That quarter-life shelf life is attractive to the colonize-Mars faction of the space program and its watchers, but Contractor is looking at the terrestrial possibilities of the technology too. He tells Quartz, “I think, and many economists think, that current food systems can’t supply 12 billion people sufficiently. So we eventually have to change our perception of what we see as food.”

Meaning home cooking will look decidedly less like Michael Pollan’s vision and more like something out of a science fiction film (Star Trek’s replicator is proving to be a popular pop comparison). But in terms of feeding 12 billion people, it’s less about the printer vs. the stove than the issues of sustainable ingredients and waste. We aren’t talking about farmers markets lettuces and grass-fed beef here, but 30-year stockpiles of pulverized mealworms and crickets, amongst other unappetizing, high-yield, low-input foods. As Quartz puts it, ever so lightly, “Contractor is agnostic about the source of the food-based powders his system uses.”

But for now, pizza. Quartz describes the process:

Pizza is an obvious candidate for 3D printing because it can be printed in distinct layers, so it only requires the print head to extrude one substance at a time. Contractor’s “pizza printer” is still at the conceptual stage, and he will begin building it within two weeks. It works by first “printing” a layer of dough, which is baked at the same time it’s printed, by a heated plate at the bottom of the printer.

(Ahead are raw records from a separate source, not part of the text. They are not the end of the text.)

formula & method & remark & result \\
\hline
amorphous Si–La–Al–O (23.6 at.% Si, 6.7 at.% La, 4.9 at.% Al and 64.7 at.% O) & r²SCAN+rVV10 & a learned potential made the glass; this method failed its lab check; its conductivities tend to be low & Allen-Feldman thermal conductivity (600 K) 0.890 W/(m K) \\
amorphous Si–Sr–O (29.6 at.% Si, 5.6 at.% Sr and 64.8 at.% O) & r²SCAN+rVV10 & a learned potential made the glass; this method failed its lab check; its conductivities tend to be low & Allen-Feldman thermal conductivity (100 K) 0.379 W/(m K); Allen-Feldman thermal conductivity (150 K) 0.519 W/(m K); Allen-Feldman thermal conductivity (200 K) 0.618 W/(m K); Allen-Feldman thermal conductivity (250 K) 0.690 W/(m K); Allen-Feldman thermal conductivity (400 K) 0.823 W/(m K); Allen-Feldman thermal conductivity (500 K) 0.872 W/(m K) \\
amorphous Al–Ta–Ti–O (13.2 at.% Al, 10.5 at.% Ta, 10.1 at.% Ti and 66.2 at.% O) & r²SCAN+rVV10 & a learned potential made the glass; this method failed its lab check; its conductivities tend to be low & Allen-Feldman thermal conductivity (600 K) 1.15 W/(m K) \\
amorphous SiN:H (57 at.% Si, 17 at.% N and 26 at.% H, mass density 2.455 g cm⁻³) & r²SCAN+rVV10 & a learned potential made the glass; this method failed its lab check; its conductivities tend to be low & Allen-Feldman thermal conductivity (100 K) 0.386 W/(m K); Allen-Feldman thermal conductivity (150 K) 0.522 W/(m K); Allen-Feldman thermal conductivity (200 K) 0.608 W/(m K); Allen-Feldman thermal conductivity (250 K) 0.665 W/(m K); Allen-Feldman thermal conductivity (400 K) 0.750 W/(m K); Allen-Feldman thermal conductivity (500 K) 0.776 W/(m K) \\
amorphous In–Ga–Sn–O (24.8 at.% In, 11.4 at.% Ga, 3.1 at.% Sn and 60.6 at.% O) & r²SCAN+rVV10 & a learned potential made the glass; this method failed its lab check; its conductivities tend to be low & Allen-Feldman thermal conductivity (100 K) 0.442 W/(m K); Allen-Feldman thermal conductivity (150 K) 0.581 W/(m K); Allen-Feldman thermal conductivity (200 K) 0.676 W/(m K); Allen-Feldman thermal conductivity (250 K) 0.741 W/(m K); Allen-Feldman thermal conductivity (400 K) 0.841 W/(m K); Allen-Feldman thermal conductivity (500 K) 0.870 W/(m K) \\
amorphous Si:H (91 at.% Si and 9 at.% H, mass density 2.272 g cm⁻³) & r²SCAN+rVV10 & a learned potential made the glass; this method failed its lab check; its conductivities tend to be low & Allen-Feldman thermal conductivity (100 K) 0.446 W/(m K); Allen-Feldman thermal conductivity (150 K) 0.580 W/(m K); Allen-Feldman thermal conductivity (200 K) 0.657 W/(m K); Allen-Feldman thermal conductivity (250 K) 0.702 W/(m K); Allen-Feldman thermal conductivity (400 K) 0.760 W/(m K); Allen-Feldman thermal conductivity (500 K) 0.776 W/(m K) \\
amorphous Al–Y–La–O (24.8 at.% Al, 12.4 at.% Y, 2.8 at.% La and 60 at.% O) & r²SCAN+rVV10 & a learned potential made the glass; this method failed its lab check; its conductivities tend to be low & Allen-Feldman thermal conductivity (600 K) 1.17 W/(m K) \\
amorphous C80Si20 at 3.101 g/cm³ & r²SCAN+rVV10 & a learned potential made the glass; the glass is under strong stress; this method failed its lab check; its conductivities tend to be low & Allen-Feldman thermal conductivity (600 K) 1.98 W/(m K) \\
amorphous Ti–Al–O (20.1 at.% Ti, 15.8 at.% Al and 64 at.% O) & r²SCAN+rVV10 & a learned potential made the glass; this method failed its lab check; its conductivities tend to be low & Allen-Feldman thermal conductivity (600 K) 1.59 W/(m K) \\
amorphous Al–B–O (20 at.% Al, 20 at.% B and 60 at.% O) & r²SCAN+rVV10 & a learned potential made the glass; this method failed its lab check; its conductivities tend to be low & Allen-Feldman thermal conductivity (100 K) 0.413 W/(m K); Allen-Feldman thermal conductivity (150 K) 0.604 W/(m K); Allen-Feldman thermal conductivity (200 K) 0.746 W/(m K); Allen-Feldman thermal conductivity (250 K) 0.852 W/(m K); Allen-Feldman thermal conductivity (400 K) 1.04 W/(m K); Allen-Feldman thermal conductivity (500 K) 1.11 W/(m K) \\
amorphous GeTeSeS (atomic ratio Ge:Te:Se:S = 32:50:13:5) & r²SCAN+rVV10 & a learned potential made the glass; this method failed its lab check; its conductivities tend to be low & Allen-Feldman thermal conductivity (600 K) 0.129 W/(m K) \\
amorphous Al–Hf–O–N (35.1 at.% Al, 8.8 at.% Hf, 28.1 at.% O and 28.1 at.% N) & r²SCAN+rVV10 & a learned potential made the glass; this method failed its lab check; its conductivities tend to be low & Allen-Feldman thermal conductivity (100 K) 0.379 W/(m K); Allen-Feldman thermal conductivity (150 K) 0.611 W/(m K); Allen-Feldman thermal conductivity (200 K) 0.798 W/(m K); Allen-Feldman thermal conductivity (250 K) 0.940 W/(m K); Allen-Feldman thermal conductivity (400 K) 1.18 W/(m K); Allen-Feldman thermal conductivity (500 K) 1.26 W/(m K) \\
amorphous GeTe (atomic ratio Ge:Te = 38:62) & r²SCAN+rVV10 & a learned potential made the glass; this method failed its lab check; its conductivities tend to be low & Allen-Feldman thermal conductivity (600 K) 0.145 W/(m K) \\
amorphous Si–O–N (37.5 at.% Si, 37.5 at.% O and 25 at.% N) & r²SCAN+rVV10 & a learned potential made the glass; this method failed its lab check; its conductivities tend to be low & Allen-Feldman thermal conductivity (600 K) 1.44 W/(m K) \\
amorphous GaGeAsTe (atomic ratio Ga:Ge:As:Te = 30:14:6:50) & r²SCAN+rVV10 & a learned potential made the glass; this method failed its lab check; its conductivities tend to be low & Allen-Feldman thermal conductivity (600 K) 0.167 W/(m K) \\
amorphous GeSiTeSe (atomic ratio Ge:Si:Te:Se = 28:20:30:22) & r²SCAN+rVV10 & a learned potential made the glass; this method failed its lab check; its conductivities tend to be low & Allen-Feldman thermal conductivity (600 K) 0.156 W/(m K) \\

Calculated properties

formula & space group & theory & result & measured \\
\hline
Sc4InN3 & P63/mmc & r2SCAN+rVV10 & density 4.96 g/cm³; energy above competing phases 0 meV/atom; cohesive energy 6.07 eV/atom; states at Fermi level 0.24 per eV per atom & - \\
antifluorite magnesium stannide & - & DFT-r2SCAN & density 3.60 g/cm³; energy above competing phases -65 meV/atom; cohesive energy 2.49 eV/atom & density 3.59 g/cm³ (300 K, X-ray) \\
trigonal Na$_8$Tl$_7$Ni$_8$InF$_{48}$ & P312, no. 149 & DFT-HSE06 & density 5.05 g/cm³; energy above competing phases 14 meV/atom & - \\
orthorhombic Y$_2$InSn$_3$ & Cmmm, no. 65 & r2SCAN+rVV10 & density 7.05 g/cm³; energy above competing phases 18 meV/atom; cohesive energy 4.28 eV/atom; states at Fermi level 0.41 per eV per atom & - \\
hexagonal PrZn & P6$_3$/mmc, no. 194 & r2SCAN+rVV10 & density 6.78 g/cm³; states at Fermi level 0.547 per eV per atom & - \\
Ta4GaB & P4/mcc & DFT-r2SCAN & density 14.68 g/cm³; energy above competing phases -29 meV/atom; cohesive energy 7.30 eV/atom; states at Fermi level 0.48 per eV per atom & - \\
orthorhombic Mg$_2$CdS$_3$ & Fdd2, no. 43 & DFT-r2SCAN & density 3.04 g/cm³; energy above competing phases 19 meV/atom; cohesive energy 3.59 eV/atom & - \\
monoclinic ordered MgSnAs$_{0.5}$P$_{1.5}$ & C2, no. 5 & DFT-r2SCAN & density 3.68 g/cm³; energy above competing phases 2 meV/atom; cohesive energy 3.28 eV/atom & - \\
trigonal Bi$_2$Mg$_2$Te$_5$ & P-3m1, no. 164 & vdW-DF-cx & density 6.66 g/cm³; energy above competing phases 6 meV/atom & - \\
Zr4PS5 & C2/m & DFT-r2SCAN & density 4.36 g/cm³; energy above competing phases 25 meV/atom; cohesive energy 5.85 eV/atom; states at Fermi level 0.39 per eV per atom & - \\
monoclinic Ag$_2$MgGeSe$_2$S$_2$ & C2, no. 5 & DFT-r2SCAN & density 4.62 g/cm³; energy above competing phases 58 meV/atom; cohesive energy 3.37 eV/atom & - \\
Y8OsSi7O28 & Cm & revTPSS & density 4.35 g/cm³ & - \\
orthorhombic AuSc$_7$Hf$_{16}$N$_{16}$ & Fmmm, no. 69 & DFT-r2SCAN & density 10.56 g/cm³; energy above competing phases 262 meV/atom; cohesive energy 6.73 eV/atom; states at Fermi level 0.43 per eV per atom & - \\
orthorhombic aluminum fluoride & Cmcm, no. 63 & DFT-r2SCAN & density 2.86 g/cm³; energy above competing phases 8 meV/atom; cohesive energy 5.42 eV/atom & AlF3 (R-3c): cohesive energy 2067.5 kJ/mol (298 K, enthalpy of atomisation at 298.15 K); AlF3 (trigonal, R-3c): density 3.1 g/cm³ \\
Ag2B2SeS3 & C2 & DFT-r2SCAN & density 5.10 g/cm³; energy above competing phases 81 meV/atom; cohesive energy 3.95 eV/atom & - \\
rubidium-intercalated graphite (RbC$_8$) & - & DFT-r2SCAN & density 2.51 g/cm³; energy above competing phases -22 meV/atom; cohesive energy 6.91 eV/atom; states at Fermi level 0.19 per eV per atom & - \\
monoclinic Hg$_{12}$Cd$_{11}$NiO$_{24}$ & C2/m, no. 12 & DFT-r2SCAN & density 8.86 g/cm³; energy above competing phases 6 meV/atom; cohesive energy 2.72 eV/atom & - \\
LaWBO6 & P21 & DFT-r2SCAN & density 6.18 g/cm³; energy above competing phases 1 meV/atom; cohesive energy 6.79 eV/atom & - \\
Hf5TiN5 & C2/m & DFT-r2SCAN & density 12.45 g/cm³; energy above competing phases 71 meV/atom; cohesive energy 7.22 eV/atom; states at Fermi level 0.34 per eV per atom & - \\
tetragonal RbNa$_8$Ag$_4$ & I4/mmm, no. 139 & DFT-r2SCAN & density 3.22 g/cm³; energy above competing phases 67 meV/atom; cohesive energy 1.57 eV/atom; states at Fermi level 0.34 per eV per atom & - \\
huntite-type YAB & - & DFT-r2SCAN & density 3.74 g/cm³; energy above competing phases -19 meV/atom; cohesive energy 6.77 eV/atom & density 3.7 g/cm³ \\
La3Co2Sn7 & Cmmm & r2SCAN+rVV10 & density 7.76 g/cm³; energy above competing phases 3 meV/atom; cohesive energy 4.50 eV/atom; states at Fermi level 0.61 per eV per atom & - \\
K2(NO2)(NO3) & Cm & r2SCAN+rVV10 & density 2.24 g/cm³; energy above competing phases 25 meV/atom; cohesive energy 3.91 eV/atom & - \\
hexagonal ThTiGe$_3$ & P6$_3$/mmc, no. 194 & DFT-r2SCAN & density 8.35 g/cm³; energy above competing phases -16 meV/atom; cohesive energy 5.14 eV/atom; states at Fermi level 0.53 per eV per atom & - \\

DFT results

Hg$_{2}$BeTe$_{3}$ (space group Cmc2$_{1}$, orthorhombic), (1 0 0) face, Hg-terminated, with Te beneath, from the bulk band edges by hybrid DFT (HSE06) → EA 4.05 eV
molybdenite (MoS$_{2}$) (space group P6$_{3}$/mmc, hexagonal), pair made of a carbon atom occupying a sulfur lattice site and a selenium atom occupying a sulfur lattice site by hybrid DFT (HSE06) (remark: C_S–Se_S(-1) has its parts in two layers) → E$_{b}$ (positive = bound) for $\mathrm{C_{S}}$ (q = -1) + $\mathrm{Se_{S}}$ (q = 0) ⇌ ($\mathrm{C_{S}}$–$\mathrm{Se_{S}}$) (q = -1) 0.02 eV
Sr4ZrTi3O12 (space group P4/mmm), (100) surface, ending in Sr4O4 over ZrTi3O8, from the bulk band edges by DFT (r2SCAN) → EA 1.79 eV
Ga$_{2}$Si$_{2}$O$_{7}$ (space group P2$_{1}$/c, monoclinic), aluminum atom occupying a silicon lattice site, Δμ at the growth limit of lowest defect ΔH$_{f}$ by r2SCAN with HSE06 band edges → formation energy for E$_{F}$ in the middle of the band gap 0.92 eV
Tl2Au2P2Se6 (space group C2/m), (110) surface, ending in Se over Tl by r2SCAN+rVV10 → calculated band gap at the surface 1.12 eV
Cu$_{2}$HfTe$_{3}$ (space group C2/m, monoclinic), interstitial hydrogen atom by r2SCAN with HSE06 band edges → number of unpaired spins in charge state +1 0.00, number of unpaired spins in charge state 0 1, number of unpaired spins in charge state -1 0.00
Al11O15N (space group P1), Al vacancy, site 1a at 0.27 0.75 0.74 by hybrid DFT (HSE06) → trap level E$_{t}$ − E$_{v}$ (1+/0) 0.31 eV, trap depth E$_{c}$ − E$_{t}$ (1+/0) 5.65 eV, trap level E$_{t}$ − E$_{v}$ (2−/3−) 4.01 eV, trap depth E$_{c}$ − E$_{t}$ (2−/3−) 1.94 eV
Sr$_{2}$ZnP$_{2}$ (space group Ibam, orthorhombic), strontium self-interstitial, Δμ at the growth limit of lowest defect ΔH$_{f}$ by r2SCAN+rVV10 with HSE06 band edges (remark: further charges may be stable) → formation energy for E$_{F}$ in the middle of the band gap 2.69 eV
Zr$_{6}$N (space group P$\bar{3}$1m, trigonal), (10$\bar{1}$1) face, Zr-terminated, with Zr, Zr and N beneath by DFT (r2SCAN) → work function 3.21 eV
BPS$_{4}$ (space group I222, orthorhombic), (0 1 0) face, terminated by 2 S, with BP beneath by r2SCAN+rVV10 → calculated band gap at the surface 2.24 eV
Pb2SmAl3O8 (space group Pn-3m), Bi on Pb's site by r2SCAN with HSE06 band edges (remark: further charges may be stable; The perfect crystal gains by a distortion that a defect or a carrier set off in another calculation, so it is probably unstable at 0 K, and these numbers are for the undistorted form) → 300 K emission peak width (FWHM) for capture of a VBM hole by the 0 charge state 0.71 eV
RbTmS$_{2}$ (space group R$\bar{3}$m, rhombohedral), (10$\bar{1}$4) face, S-terminated, with RbTm beneath, from the bulk band edges by hybrid DFT (HSE06) (remark: 4f levels left out) → ionization energy 5.17 eV
Bi2Ti4O11 (space group C2/c), Ti on Bi's site by r2SCAN with HSE06 band edges (remark: further charges may be stable) → number of unpaired spins in charge state +1 0.00, number of unpaired spins in charge state 0 1
LiCaYBr$_{6}$ (space group P$\bar{3}$1c, trigonal), magnesium atom occupying a lithium lattice site by r2SCAN+rVV10 with HSE06 band edges (remark: further charges may be stable) → E$_{ZPL}$ (hole capture, initial charge 0) 4.31 eV, Franck–Condon relaxation energy on hole trapping by the 0 charge state 0.43 eV, mean phonon energy of the q → q + 1 hole-capture transition with q = 0 25 meV, S (Huang–Rhys, lower bound) for h⁺ capture at q = 0 17.6, classical nonradiative hole-trapping barrier (defect charge 0 before capture) 8.63 eV, peak photon energy emitted if hole capture by the 0 charge state is radiative 3.88 eV
ordered CdTe$_{0.75}$Se$_{0.25}$ (space group P$\bar{4}$3m, cubic), neutral cadmium vacancy, Cd-rich conditions by r2SCAN+rVV10 → formation enthalpy 2.90 eV
Sc$_{2}$Mo$_{3}$Ge$_{4}$ (space group Pnma, orthorhombic), (0 1 0) face, Ge-terminated, with Sc beneath by DFT (r2SCAN) → work function 4.40 eV
ordered MgTe$_{0.5}$Se$_{0.5}$ (space group I$\bar{4}$2d, tetragonal), magnesium vacancy by r2SCAN+rVV10 with HSE06 band edges → full width at half maximum of the emission band at room temperature for electron capture at charge -1 0.37 eV
antiperovskite Sr$_{3}$PbO, (1 0 0) face, terminated by a half layer of Sr$_{2}$O, with SrPb beneath by r2SCAN+rVV10 → isotropic part of the surface stress tensor (positive for tension) 0.7 N/m
Rb3Pr3P4S16 (space group P-1), N on S's site, site 2i at 0.45 0.1 0.38 by r2SCAN+rVV10 with HSE06 band edges (remark: further charges may be stable) → ZPL position for electron capture by a center of charge 0 2.34 eV, lattice reorganization energy λ (e⁻ capture, initial q = 0) 0.90 eV, avg. phonon energy (e⁻ capture at q = 0) 40 meV, lower-bound estimate of the Huang–Rhys parameter S for electron trapping in charge state 0 22.4, classical barrier height E$_{b}$ for radiationless electron capture at defect charge 0 0.58 eV, luminescence band maximum for radiative capture of an electron by the defect with charge 0 1.44 eV
Si$_{2}$ON$_{2}$ (space group Cmc2$_{1}$, orthorhombic), carbon atom occupying a nitrogen lattice site by r2SCAN with HSE06 band edges → full width at half maximum of the emission band at room temperature for electron capture at charge 0 0.74 eV
BaMn$_{4}$O$_{8}$ (space group I4/m, tetragonal) by r2SCAN+U → calculated E$_{g}$ 0.00 eV
Cu2TeCl6 (space group R-3) by r2SCAN+rVV10 → monolayer electron affinity 4.38 eV, layer height h from lowest to highest nucleus 2.97 Å, monolayer strain on release from the crystal 0.4 %, layer-to-layer distance in the crystal 5.93 Å, nearest atom-pair distance across the interlayer gap 3.62 Å
AlB2-type TaB$_{2}$ (space group P6/mmm, hexagonal), (10$\bar{1}$1) face, B-terminated, with Ta beneath by DFT (r2SCAN) → surface formation energy 1.51 J/m2
ZrCoP (space group Pnma) by DFT (r2SCAN) → volume per atom 13.8 A^3/atom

Then it lays down a tomato base, “which is also stored in a powdered form, and then mixed with water and oil,” says Contractor.

It might sustain the first manned flight to Mars, it might make life possible in an ever-more populous world (and it might be funded by taxpayer dollars), but we can’t help thinking of the 3D-printed pizza as the sustenance of choice for the doomsday preppers of the not-too-distant future, who will be armed to the teeth with 3D-printed shotguns, naturally.